GOOD QUESTION! Though we're strarting to get down into details that most people with a radio never learn. First let me knock off a little terminology:
UHF - ultra high frequency. This includes 70cm ham (420-450MHz) and GMRS (462-467MHz).
VHF - very high frequency. This includes 2m ham (144-148MHz)
HF - high frequency. Most of the other ham bands from around 50MHz and lower. CB radios are down here.
RF - radio frequency signals/waves
There are two issues here. Both confusingly referring to a "ground" of some sort. The VHF/UHF antenna specs *SHOULD* state if either or both are required. (but getting it exactly right is more important for HF than for the typical mobile VHF/UHF which are pretty forgiving.) Here's a rundown:
- An electrical "ground" in which the mount itself is in electrical contact with the vehicle body. Some antennas are more sensitive to a lack of this than others. Other antennas don't care so much. If a grounded mount is required, it should be mentioned in the antenna specs. If the mount is bolted onto the body (or includes set-screws to make that contact like the lip mount I mentioned earlier) then this is taken care of. Electrical ground can be notoriously bad for luggage rack mounts and while I've played with adding a grounding wire here from the mount to one of the rack's mounting bolts, I'm not sure that it was a net improvement. For other antennas, the shielding of the coax cable connects the antenna mount to electrical ground via the radio chassis's electrical ground. The presence/absence of grounding can sometimes cause efficiency problems with an antenna, or introduce more noise (static etc) on the radio. For HF you sometimes have to add grounding straps to connect doors, trunk lids, body panels to the chassis to reduce noise/static. YMMV.

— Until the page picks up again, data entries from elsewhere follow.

Simulation summary

formula	symmetry	method	remark	C44 [GPa]	C55 [GPa]	C66 [GPa]	C15 [GPa]	C25 [GPa]	C35 [GPa]
monoclinic Ca8Pt2Ga	C2/m, #12	r²SCAN	elastically unstable	14.1	19.0	-1.9	-1.6	1.5	-0.2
First-principles data

Q: What does r²SCAN+rVV10 give for C₂₁H₁₄BrClN₂ (P-1, triclinic)?
A: The Br 4p orbital occupancy per atom is 5.0, the occupied Br 4p band center relative to the valence band maximum is -2.66 eV, the Cl 3p orbital occupancy per atom is 5.1 and the occupied Cl 3p band center relative to the valence band maximum is -3.31 eV.

Task: estimate the r²SCAN result for NiSn2Te2F2 (P-4m2).
Answer: Ni 3d orbital occupancy per atom 8.9, band center ε_3d − EF of occupied Ni states -1.66 eV, Sn 5s orbital occupancy per atom 1.9, band center ε_5s − EF of occupied Sn states -5.92 eV, Sn 5p orbital occupancy per atom 1.3 and band center ε_5p − EF of occupied Sn states -4.52 eV

Q: What does r²SCAN+rVV10 give for As₃HSr₅ (P6₃/mcm, hexagonal)?
A: The As 4s orbital occupancy per atom is 1.8, the occupied As 4s band center relative to the valence band maximum is -9.94 eV, the As 4p orbital occupancy per atom is 4.9, the occupied As 4p band center relative to the valence band maximum is -1.88 eV, the H 1s orbital occupancy per atom is 1.6 and the occupied H 1s band center relative to the valence band maximum is -3.97 eV.

Task: estimate the r²SCAN+rVV10 result for Al₂Fr₂Sb₃ (C2/m, monoclinic).
Answer: Al 3p orbital occupancy per atom 1.9, Sb 5s orbital occupancy per atom 1.6, band center ε_5s − EF of occupied Sb states -9.56 eV, Sb 5p orbital occupancy per atom 3.8 and band center ε_5p − EF of occupied Sb states -2.81 eV

Task: estimate the r²SCAN result for Al₂Pd₈Zr (C2/m, monoclinic).
Answer: Zr 4d orbital occupancy per atom 2.7, band center ε_4d − EF of occupied Zr states -3.01 eV, Pd 4d orbital occupancy per atom 9.3, band center ε_4d − EF of occupied Pd states -3.09 eV, Al 3p orbital occupancy per atom 2.1 and band center ε_3p − EF of occupied Al states -3.87 eV

Q: What does r²SCAN give for B₃Be₃F₄NaO₉Sr₃ (R3m, rhombohedral)?
A: The B 2p orbital occupancy per atom is 1.1, the occupied B 2p band center relative to the valence band maximum is -4.31 eV, the O 2p orbital occupancy per atom is 5.0, the occupied O 2p band center relative to the valence band maximum is -2.59 eV, the F 2p orbital occupancy per atom is 5.7 and the occupied F 2p band center relative to the valence band maximum is -3.37 eV.

Task: estimate the r²SCAN result for GeMn₃Pd₄ (I4/mmm, tetragonal).
Answer: Mn 3d orbital occupancy per atom 5.4, band center ε_3d − EF of occupied Mn states -3.54 eV, Pd 4d orbital occupancy per atom 9.4, band center ε_4d − EF of occupied Pd states -3.63 eV, Ge 4s orbital occupancy per atom 1.5 and band center ε_4s − EF of occupied Ge states -9.18 eV

Task: estimate the r²SCAN result for BaGa₄Pd₆ (P-6m2, hexagonal).
Answer: Ba 5p orbital occupancy per atom 5.9, band center ε_5p − EF of occupied Ba states -13.30 eV, Pd 4d orbital occupancy per atom 9.3, band center ε_4d − EF of occupied Pd states -3.26 eV, Ga 4s orbital occupancy per atom 1.3 and band center ε_4s − EF of occupied Ga states -6.58 eV

Task: estimate the r²SCAN result for AgZn4Al5 (C2/m).
Answer: Ag 4d orbital occupancy per atom 9.7, band center ε_4d − EF of occupied Ag states -6.00 eV, Zn 3d orbital occupancy per atom 9.9, band center ε_3d − EF of occupied Zn states -7.97 eV, Al 3p orbital occupancy per atom 2.6 and band center ε_3p − EF of occupied Al states -4.40 eV

Task: estimate the r²SCAN result for IrSbAs (P21/c).
Answer: Ir 5d orbital occupancy per atom 8.0, occupied Ir 5d band center relative to the valence band maximum -3.09 eV, Sb 5s orbital occupancy per atom 1.7, occupied Sb 5s band center relative to the valence band maximum -9.29 eV, Sb 5p orbital occupancy per atom 3.2 and occupied Sb 5p band center relative to the valence band maximum -3.32 eV

Task: estimate the r²SCAN+rVV10 result for AuCs₂S₄V (Fddd, orthorhombic).
Answer: S 3p orbital occupancy per atom 4.7 and occupied S 3p band center relative to the valence band maximum -2.69 eV

Task: estimate the r²SCAN result for Pd6Zn5As (Immm).
Answer: Pd 4d orbital occupancy per atom 9.5, band center ε_4d − EF of occupied Pd states -3.35 eV, Zn 3d orbital occupancy per atom 10, band center ε_3d − EF of occupied Zn states -7.58 eV, As 4s orbital occupancy per atom 1.7 and band center ε_4s − EF of occupied As states -11.65 eV

Task: estimate the r²SCAN+rVV10 result for ZnRe₂O₈·4H₂O (P-1, triclinic).
Answer: Zn 3d orbital occupancy per atom 9.9, occupied Zn 3d band center relative to the valence band maximum -3.19 eV, Re 5d orbital occupancy per atom 3.9, occupied Re 5d band center relative to the valence band maximum -4.46 eV, O 2p orbital occupancy per atom 4.8 and occupied O 2p band center relative to the valence band maximum -2.61 eV

Task: estimate the r²SCAN result for Cl₂F₅Hg₂Rb₃ (I4/mmm, tetragonal).
Answer: Rb 4p orbital occupancy per atom 6.0, occupied Rb 4p band center relative to the valence band maximum -8.94 eV, Hg 5d orbital occupancy per atom 9.9, occupied Hg 5d band center relative to the valence band maximum -4.62 eV, Cl 3p orbital occupancy per atom 5.7 and occupied Cl 3p band center relative to the valence band maximum -1.69 eV

Task: estimate the r²SCAN result for Cu₇KS₄ (P1, triclinic).
Answer: K 3p orbital occupancy per atom 6.0, occupied K 3p band center relative to the valence band maximum -14.61 eV, Cu 3d orbital occupancy per atom 9.8, occupied Cu 3d band center relative to the valence band maximum -2.65 eV, S 3p orbital occupancy per atom 5.0 and occupied S 3p band center relative to the valence band maximum -4.46 eV

Q: What does r²SCAN give for CrPd₁₂Pt₃ (P4/mmm, tetragonal)?
A: The Cr 3d orbital occupancy per atom is 4.7, the band center ε_3d − EF of occupied Cr states is -1.95 eV, the Pd 4d orbital occupancy per atom is 9.3, the band center ε_4d − EF of occupied Pd states is -2.72 eV, the Pt 5d orbital occupancy per atom is 9.0 and the band center ε_5d − EF of occupied Pt states is -2.95 eV.

Task: estimate the r²SCAN+rVV10 result for GeI₆PbRb₂ (Fm-3m, cubic).
Answer: Rb 4p orbital occupancy per atom 6.0, occupied Rb 4p band center relative to the valence band maximum -11.71 eV, Pb 6s orbital occupancy per atom 1.9, occupied Pb 6s band center relative to the valence band maximum -7.95 eV, Pb 6p orbital occupancy per atom 1.7 and Ge 4s orbital occupancy per atom 1.9

Q: What does r²SCAN+rVV10 give for Ga₇InSb₈ (F-43m, cubic)?
A: The Sb 5s orbital occupancy per atom is 1.4, the occupied Sb 5s band center relative to the valence band maximum is -9.67 eV, the Sb 5p orbital occupancy per atom is 3.4 and the occupied Sb 5p band center relative to the valence band maximum is -3.00 eV.

Q: What does r²SCAN give for B₄MnMo₂W (Amm2, orthorhombic)?
A: The B 2p orbital occupancy per atom is 2.5 and the band center ε_2p − EF of occupied B states is -5.58 eV.

Task: estimate the r²SCAN result for SrAu5Al2 (Immm).
Answer: Au 5d orbital occupancy per atom 9.7, band center ε_5d − EF of occupied Au states -4.84 eV, Al 3p orbital occupancy per atom 2.5 and band center ε_3p − EF of occupied Al states -3.61 eV

Q: What does r²SCAN give for RuScZnZr (F-43m, cubic)?
A: The Zn 3d orbital occupancy per atom is 9.9 and the band center ε_3d − EF of occupied Zn states is -7.45 eV.

Q: What does r²SCAN give for Mg₆Pd₅Pt (Cmmm, orthorhombic)?
A: The Pd 4d orbital occupancy per atom is 9.7, the band center ε_4d − EF of occupied Pd states is -3.25 eV, the Pt 5d orbital occupancy per atom is 9.4 and the band center ε_5d − EF of occupied Pt states is -3.40 eV.

Q: What does r²SCAN give for Ga₄Ta₂Zr (I4/mmm, tetragonal)?
A: The Zr 4d orbital occupancy per atom is 3.0, the band center ε_4d − EF of occupied Zr states is -2.01 eV, the Ta 5d orbital occupancy per atom is 4.2, the band center ε_5d − EF of occupied Ta states is -2.48 eV, the Ga 4s orbital occupancy per atom is 1.0 and the band center ε_4s − EF of occupied Ga states is -7.44 eV.

Task: estimate the r²SCAN result for Al₃Au₄Cu (I4/mmm, tetragonal).
Answer: Cu 3d orbital occupancy per atom 9.8, band center ε_3d − EF of occupied Cu states -3.01 eV, Au 5d orbital occupancy per atom 9.6, band center ε_5d − EF of occupied Au states -5.91 eV, Al 3p orbital occupancy per atom 2.5 and band center ε_3p − EF of occupied Al states -4.95 eV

- An RF "ground" plane(aka counterpoise) is essentially a mass of metal under the antenna. Again, this matters more for some antenna designs and not so much for others. The antenna specs should tell you "ground plane required" or "no ground plane required". For VHF/UHF antennas that do need an RF ground plane, the center of a metal roof works best, the edge or corner of a metal roof/trunk-lid/hood is second best, and after that any mass of metal under the antenna (except, I *think* HF likes this best). In cases where the RF ground is present, but the specific antenna doesn't require it, I haven't seen any performance issue. Only when they are needed and not present.
- How big should the RF ground plane be? Technical answer is at least 1/4 wavelength radius, This means about 7" radius or 14" diameter for UHF and about 20" radius or 40" diameter for VHF. BUT again these frequencies/wavelengths are pretty forgiving. Bigger doesn't hurt at all and smaller doesn't hurt much.
- What about magnetic mount antennas? Unless the antenna specs say "not suitable for mag mount" the magnetic coupling between the mount and the metal roof should provide enough RF ground plane.
- Why do some antennas need an RF ground plane? That's a sneaky little bit of magic. The ground plane acts like a mirror for the RF waves, effectively making the antenna appear and behave as if it were twice as long, helping to "pull" the RF power away from the sky straight above and "push" it more toward the horizon (or more specifically, along the ground plane). If that sounds weird, unclear, and non-intuitive, you've just joined millions of ham radio operators world-wide.